A full drive is usually not one mystery file. It is often a pile of downloads, old exports, duplicated photo folders, temporary recovery folders, and backups copied more than once. The fastest cleanup workflow is: identify the biggest areas, narrow the file types, then remove duplicates safely.
Step 1: Start with a disk map, not a duplicate scan
If you jump straight into duplicate scanning, you may waste time scanning folders that barely matter. Use Disk Stats to find the highest-impact folders first: downloads, desktop dumps, external drives, recovered files, NAS shares, old backups, and media folders.
Step 2: Look for file categories that balloon quickly
Videos, RAW photos, ZIP/RAR archives, virtual machines, APK decompile folders, installer caches, and phone import folders are usually worth checking first. DupeSweep lets you include or exclude file types so you can focus on what actually matters.
Find huge directories before scanning everything.
Include or exclude images, video, archives, apps, and more.
Save findings for review or client cleanup work.

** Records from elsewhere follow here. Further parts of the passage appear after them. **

When V substituting for Ti in TiCoNiSi3 (R3m) (under -1% of biaxial strain in the (0001) plane (on the ordered crystal's own axes), 1 in 4) is calculated with DFT-PBE (remark: doubtful), the mean density of states in a window of roughly ±0.4 eV centred on EF is 0.344 states/eV per atom.
We ran DFT-PBE on ordered CdS0.75Se0.25 (R-3m, No. 166) and found that its mean density of states in a window of roughly ±0.4 eV centred on EF is 0.089 states/eV per atom.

Calculated properties

reaction Mo(PhMe)* + O* → Mo(cyclo[C(CH2)CHCHCHCHCH])* + OH* on Mo(110); optB88-vdW//rev-vdW-DF2 (remark: this method puts whole depositions too far uphill); ΔE_rxn (species adsorbed separately) 0.47 eV
amorphous Si3N4, surface groups: 4.3 NH2/nm² + 4.3 NH/nm², reaction [C2H3O2]* + Hf(MeCp)2Me(OMe) → Me* + [C2H3O2]Hf(MeCp)2(OMe) (Hf(MeCp)2Me(OMe) = methoxo(methyl)bis(methylcyclopentadienyl)hafnium) at a full inhibitor layer of acetic acid (bound by AcOH + NH2* → C2H3O2* + NH3; 4.3 per nm²), lateral cell area: 1.16 nm²; optB88-vdW//r2SCAN+rVV10 (remark: not checked against measurements; its edge-sharing tetrahedra may be unusually reactive; one patch of a glass that a learned potential made; the slab has a lower form); adsorbed-product state energy with respect to the isolated reactants -0.67 eV
CCCHO* dissociation to CCCO* + H* at the (111) surface of copper; r2SCAN+rVV10//rev-vdW-DF2 (remark: not checked against measurements); ΔE_rxn (species adsorbed separately) 0.38 eV
the reaction CH3CHCH3* → CH3CCH3* + H* on N/Ti-terminated TiN(100); r2SCAN+rVV10//rev-vdW-DF2 (remark: not checked against measurements); ΔE_rxn (species adsorbed separately) 1.44 eV
the reaction Al(C2H5)3* + CoCl2* → Al(C2H5)3Cl* + CoCl* on Al/Co-terminated CoAl(110); rev-vdW-DF2 (remark: this method puts whole depositions too far uphill; the program warned about an electronic state); ΔE_rxn (species adsorbed separately) -0.14 eV
reaction Ru(MeCp)* + O* → Ru(cyclo[C(CH2)CHCHCHCH])* + OH* on Ru(0001); r2SCAN+rVV10//rev-vdW-DF2 (remark: this method puts whole depositions too far uphill); ΔE_rxn (species adsorbed separately) 0.60 eV
the reaction Rh(MeCp)(chd)* + H* → Rh(chd)* + MeCpH* on Rh(111), MeCpH: 1-methylcyclopentadiene, chd: 1,3-cyclohexadiene; rev-vdW-DF2 (remark: this method puts whole depositions too far uphill); ΔE_rxn (species adsorbed separately) -1.54 eV
H-passivated Si(100)-2×1 with each dimer atom bonded to one H, reaction Si-H* + MoCl5 → Si-MoCl4* + HCl at a full inhibitor layer of butylphosphonic acid (bound by BuPO3H2 + H* → PC4H10O3* + H2; 5.1 per nm²), less one molecule per cell,, lateral cell area: 1.18 nm²; HSE06-D3(BJ)//r2SCAN+rVV10 (remark: not checked against measurements); adsorbed-product state energy with respect to the isolated reactants 1.97 eV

Simulation summary

## Ga3In5PAs7 in Pmm2, #25, Al on the Ga site (next to 3 As and 1 P), 1 of 6 replaced
PBEsol results
substitution energy: -0.29 eV

## GaRu4Zr3 in R-3m, #166, Si on the Ga site, 1 of 4 replaced
r2SCAN+SOC results
substitution energy: -0.32 eV

## Sn2Zn2Ba3 in C2/m, #12, Sr on the Ba site (8-fold site), 1 of 12 replaced
r2SCAN+SOC results
remark: doubtful: it includes the strain energy of another functional's geometry
substitution energy: 0.04 eV

## Pb2CaSrTe4 in P2/m, #10, Al on the Pb site (site 1 of 2), 1 of 8 replaced
HSE06 results
substitution energy: 1.44 eV

## ZnPdYGe2 in I-4m2, #119, Al on the Ge site, 1 of 10 replaced
r2SCAN results
substitution energy: -0.21 eV

## SrPtCuZn in R3m, Ag substituting for Zn, 1 in 8
HSE06 results
remark: doubtful
substitution energy: 0.88 eV

## GaHf5Sb3 in P63/mcm, #193, Al on the Ga site, 1 of 4 replaced
HSE06 results
substitution energy: 0.62 eV

## monoclinic BiBaO3 in C2/m, #12, Mn on the Bi site (site 1 of 2), 1 of 6 replaced
WC results
remark: doubtful: it includes the strain energy of another functional's geometry
substitution energy: -1.88 eV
TiTe3 (titanium tritelluride) (P2_1/m, monoclinic) | r²SCAN+D4 | formation energy: -0.58 eV/atom
Cs8Zr4Ti10TaSiAsO35 (P1, triclinic) | r2SCAN | shear modulus: 30 GPa | Young's modulus: 75 GPa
- MgCd₂Zn₂O₅ (Cm), Mgᵢ⁰, 30 atoms per supercell: mBJ theoretical widest gap near the Fermi level 1.335 eV, theoretical gap between filled and empty levels 1.335 eV
- Mg₂BeCd₃Te₆ (P3m1): HSE theoretical widest gap near the Fermi level 1.968 eV, theoretical gap between filled and empty levels 1.968 eV
- scandium(III) selenide (R3̄), Va_Sc⁰ (site 2 of 3), 40 atoms per supercell: HSE theoretical widest gap near the Fermi level 1.806 eV, theoretical gap between filled and empty levels 0.000 eV [lab value: undoped Sc2Se3 (Fddd): band gap = 2.13 eV]
- Bi3SbS2Te4 (Pm), P substituting for Sb, 1 in 4: rVV10 theoretical widest gap near the Fermi level 0.220 eV, theoretical gap between filled and empty levels 0.220 eV
- wolframite-type nickel molybdate (P2/c), Ir_Mo, 1 of 4 replaced: HISS (remark: not the ground state; doubtful: the cell isn't fully relaxed) theoretical widest gap near the Fermi level 2.700 eV, theoretical gap between filled and empty levels 2.700 eV, net spin moment of the cell 5 μB, largest spin moment on one atom 1.756 μB [lab value: undoped NiMoO4 (P2/c): band gap = 1.7 eV (polycrystal, 295 K, optical reflectance edge)]
- kesterite CZTSe (I4̄): HSE12 (remark: doubtful) theoretical widest gap near the Fermi level 1.127 eV [lab value: band gap = 1.0 eV (kesterite, approximate value)]
- InAl₅As₆ (P1), Al_As⁰ (site 3 of 3), 36 atoms per supercell: HSE theoretical widest gap near the Fermi level 0.568 eV, theoretical gap between filled and empty levels 0.397 eV, net spin moment of the cell 2 μB, largest spin moment on one atom 0.163 μB
- ScSbSe2Te, S substituting for Te (next to 3 Sb) in a sheet, 1 in 6: r²SCAN theoretical widest gap near the Fermi level 1.086 eV, theoretical gap between filled and empty levels 1.086 eV
- FeSeO₃F (P2₁/c), Se_Fe⁰, 48 atoms per supercell: SOGGA11-X (remark: not the ground state; doubtful) theoretical widest gap near the Fermi level 2.579 eV
- LaAuO₃ (P2₁/m), Mg_Au, 1 of 6 replaced: GGA-PBEsol theoretical widest gap near the Fermi level 1.751 eV, theoretical gap between filled and empty levels 0.000 eV
- SrCu₂O₂ (Fddd), Se_Cu, 1 of 12 replaced: WC theoretical widest gap near the Fermi level 1.458 eV, theoretical gap between filled and empty levels 0.000 eV [lab value: undoped SrCu2O2 (tetragonal, I41/amd): optical gap = 3.3 eV (direct, approximate)]
- beta-beryllium oxide, P_O, 1 of 16 replaced: GGA-PBEsol theoretical widest gap near the Fermi level 3.538 eV, theoretical gap between filled and empty levels 0.578 eV [lab value: undoped BeO (wurtzite, P63mc): band gap = 10.6 eV]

Computed values

compound; space group; functional; remark; result
Br4GdK; P2/m; r2SCAN+rVV10; -; "maximum local magnetic moment 6.97 μB; magnetization 0.00 T; energy of the lowest non-ferromagnetic order relative to the ferromagnetic state -1 meV per magnetic atom"
Rb3W2Co4As6; I4/mmm; r2SCAN meta-GGA; the magnetic order is undecided; "maximum local magnetic moment 0.58 μB; magnetization 0.00 T; magnitude of the spin polarisation of the Fermi-level density of states 0.0 %; energy of the lowest non-ferromagnetic order relative to the ferromagnetic state -3.6 meV per magnetic atom"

Crystal & System & Method & Remark & Result \\
\hline
amorphous phase of In-Ga-Zn-O with 5:1:3 cation stoichiometry & O atom (of those within 4 Å) whose 1s level changes most at an O vacancy (charge +2) & r2SCAN with a full core hole & such values missed their lab check; a learned potential made the glass; some sites aren't minima in HSE06; some sites include a lasting rearrangement of the glass & avg. O K-edge XAS ΔE_onset (16 sites, ref. same atom without defect) -0.29 eV; O K-edge absorption onset shift relative to the same atom without the defect, minimum over 16 sites -0.90 eV; change in onset energy of an atom's O K-edge absorption on introducing the defect, highest of 16 sites 0.13 eV; 1σ scatter of the energy shift of the O K-edge XAS onset over 16 sites 0.30 eV; site-averaged O K-edge onset shift ΔE_onset for O bonded to 2 In and 2 Zn (3 sites, relative to the same atom in the defect-free cell) -0.65 eV; site-averaged O K-edge onset shift ΔE_onset for O bonded to 3 In and 1 Zn (4 sites, relative to the same atom in the defect-free cell) -0.07 eV \\
amorphous In-Ga oxide (In:Ga = 3:1) & O atom (neighbours Ga at 1.83 Å (which has 4 O), In at 2.09 Å (5 O), In at 2.15 Å (5 O); 3.02 Å from the defect) at an O vacancy (charge 0; the missing O was bonded to 3 In and 1 Ga; nearest metals Ga at 1.5 Å, In at 1.8 Å, In at 2.4 Å, In at 3.3 Å and Ga at 3.3 Å) & LAK with a full core hole on r2SCAN geometries & such values missed their lab check; a learned potential made the glass & O K-edge absorption onset shift relative to the same atom without the defect -0.65 eV; O K-edge XAS centroid shift vs. the same atom in the defect-free structure 0.02 eV \\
Simulation summary

When the O_i-Ge_Si complex in quartz (silicon(IV) oxide) (P3_221) (charge +2, spin 1, about C1 symmetry, nucleus: O with 2 Si at 1.62 Å, 2.93 Å from the atom with the most spin) is calculated with r2SCAN on HSE06 geometries (remark: in a test radical the isotropic part was over 25% off the all-electron value), the ¹⁷O isotropic hyperfine coupling constant is -2.19 MHz and the anisotropic ¹⁷O hyperfine coupling constant b (A∥ = a + 2b) is -1.10 MHz.
When the V_O-N_O complex in hafnium(IV) oxide (Pca2_1) (charge 0, spin 1/2, on the O site with 3 Hf at a mean 2.10 Å and the O site with 4 Hf at a mean 2.18 Å, about C1 symmetry, nucleus: O with 4 Hf at 2.13 to 2.29 Å, 2.13 Å from the atom with the most spin) is calculated with PBEsol on HSE06 geometries (remark: the electron may be partly the host's own), the ¹⁷O isotropic hyperfine coupling constant is -13.8 MHz, the anisotropic ¹⁷O hyperfine coupling constant b (A∥ = a + 2b) is -2.00 MHz, the CQ(¹⁷O) is -1.11 MHz and the integrated spin magnetization in the atom's Voronoi volume is 0.015 electrons.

First-principles data

crystal	space group	method	result
Li2PbTeO6	No. 146	r2SCAN	electron density-of-states effective mass 0.49 mₑ; Nc at room temperature 8.6e+18 per cm³; splitting between the lowest and second-lowest conduction bands 4.48 eV; effective hole mass 4.8 mₑ; hole DOS mass mdh 12 mₑ; Nv at room temperature 1e+21 per cm³
Zr3Ru2Cu	P4/mmm	r2SCAN	B0 165 GPa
Simulation summary

Ba2MgF6 (barium magnesium fluoride) (space group P-3m1, no. 164) / DFT (r2SCAN) / modulus of rigidity 39.4 GPa / Young's modulus 101 GPa / lateral contraction ratio ν 0.29 / theoretical density 5.34 g cm⁻³ / bulk modulus 79.4 GPa / universal anisotropic index 0.15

Calculated properties

rVV10 gives PbAs2Se2Te2 [R-3m] an incompressibility of 40 GPa.

PBE+D3(BJ) gives monoclinic PtVS₄ [P2/m, #10] a unit-cell parameter a of 5.121 angstrom, a b of 3.404 angstrom, a lattice parameter c of 5.976 angstrom, a D_calc of 5.967 g cm⁻³, a ⟨d_NN⟩ of 2.372 angstrom and a β angle of the conventional unit cell of 90.10 deg.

At the HISS+SOC level, the (100) IrY2Si2 surface (P4/mbm, no. 127) (9.7 Å slab) shows a work function of 3.43 eV.
According to r²SCAN, a film with its surfaces parallel to the (10-10) planes of GaZnNi4Hf2 (≈10 Å thick, Ni → Pt substitution at the outermost Ni sites) has a work function of 4.18 eV.
According to r²SCAN, the (100) Co2Sc2Si surface (Immm, no. 71) (7.5 Å slab) has a work function of 3.73 eV.
According to r²SCAN, the (11-20) surface of FeCo2 (P-3m1) (7.9 Å film) has a work function of 4.85 eV.
At the r²SCAN level, the (110) GaCuHfSc surface (F-43m, no. 216) (4.6 Å slab) shows a work function of 3.64 eV.
At the optB88-vdW level, the (11-20) BaGeAs surface (P-6m2, no. 187) (18.3 Å slab) shows a work function of 3.34 eV.
At the HSE06 level, the (110) RhWV2 surface (P4/mmm, no. 123) (4.3 Å slab) shows a work function of 4.42 eV.
According to BLYP, a film with its surfaces parallel to the (001) planes of Al2Cu3Au2 (about 13 Å thick, orientation given in the ordered crystal's axes, with indium in place of the outermost aluminum) has a work function of 3.75 eV.
According to PBEsol, the (110) TlCdLi2 surface (F-43m, no. 216) (4.8 Å slab) (remark: doubtful) has a work function of 3.75 eV.
At the PBEsol level, the (111) surface of VRh3 (Pm-3m) (6.5 Å film) shows a work function of 5.20 eV.
According to PBEsol, the (100) surface plane of NiBi (nickel bismuthide) (Cmcm, no. 63) (5.5 Å slab) has a work function of 4.24 eV.
At the r²SCAN level, the (110) GaIn2Mg surface (I-4m2, no. 119) (4.4 Å slab) shows a work function of 4.05 eV.
At the HSE06 level, the (110) CoRuMgSi surface (F-43m, no. 216) (8.2 Å slab) shows a work function of 4.03 eV.
According to r²SCAN, the (110) surface of NbRu5Al4 (P4/mmm) (6.4 Å film) has a work function of 4.73 eV.
According to HISS, the (10-10) Pd4Sc3Mg2 surface (P-3m1, no. 164) (7.9 Å slab) has a work function of 3.51 eV.
At the PBEsol level, the (100) surface of Mg4Ag3 (I4/mmm) (5.0 Å film) shows a work function of 3.75 eV.
According to HSE06, a sheet of ZrReSe4 (C2/m) (1 layer) has a work function of 5.53 eV.
According to r2SCAN+rVV10, the (11-20) PtCaAs surface (P-6m2, no. 187) (10.5 Å slab) has a work function of 4.15 eV.
According to LDA, the (001) IrSrSi surface (P2_13, no. 198) (9.7 Å slab) has a work function of 1.70 eV.
At the LDA level, a film with its surfaces parallel to the (001) planes of TaZrSi (about 7 Å thick, orientation given in the ordered crystal's axes, with niobium in place of the outermost zirconium) shows a work function of 4.15 eV.
At the SOGGA level, the (11-20) Zr4Sb2AsP surface (P-3m1, no. 164) (3.8 Å slab) shows a work function of 4.58 eV.
At the LDA level, the (100) Al4Mo surface (I4/m, no. 87) (9.8 Å slab) shows a work function of 4.71 eV.
According to HSE06, neutral tantalum on the molybdenum site (Ta_Mo) in a sheet of MoTaSe4 (36 atoms per supercell) has a work function of 5.69 eV.
According to PBEsol, the (11-20) AgPtRu2 surface (R3m, no. 160) (4.1 Å slab) has a work function of 4.69 eV.
At the r2SCAN+SOC level, the (101) surface of Ta4Pt5Zn (P4/mmm) (11.1 Å film) shows a work function of 4.46 eV.
According to PBEsol, the (10-10) ZnRh2Y3Mg3 surface (P-62m, no. 189) (19.2 Å slab) has a work function of 3.16 eV.
At the HSE06 level, the (100) surface of Hf5N4 (I4/m) (14.2 Å film) shows a work function of 2.73 eV.
According to WC, a film with its surfaces parallel to the (10-10) planes of FeB2 (iron diboride) (≈10 Å thick, Fe → Ru substitution at the outermost Fe sites) has a work function of 4.69 eV.
At the HSEsol level, the (110) InNiCoHf surface (F-43m, no. 216) (8.7 Å slab) (remark: doubtful) shows a work function of 4.45 eV.
According to LDA, the (110) InCuAg4 surface (P4/mmm, no. 123) (6.3 Å slab) has a work function of 4.63 eV.
According to r2SCAN+SOC, the (100) surface of Ca5LaN4 (C2/m) (7.6 Å film) has a work function of 3.17 eV.
According to r²SCAN, the (001) PdV surface (P4/nmm, no. 129) (17.8 Å slab) has a work function of 4.84 eV.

Calculated properties

DFT-r2SCAN predicts that LaScGeO5 (C2/c) has a principal EFG component V_zz at the La site of 26.6 ×10²¹ V/m², an asymmetry parameter of the electric field gradient at La of 0.59, a La quadrupolar coupling constant C_Q (absolute value) of 133 MHz, a frequency of the uppermost La NQR line of 27.4 MHz, a principal EFG component V_zz at the Sc site of -8.52 ×10²¹ V/m² and an asymmetry parameter of the electric field gradient at Sc of 0.10.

Step 3: Clean duplicates only after you understand the drive
Once you know where the space is going, scan that location for duplicates. Free users can review and delete manually. Pro users can bulk delete and use Rescue Center so removed files can be restored back to their original location.
When Disk Stats is enough
If one folder is obviously the problem, you may only need to move, archive, or delete that folder. If the problem is copied backups, repeated photo imports, recovered files, or media libraries, duplicate scanning becomes the next step.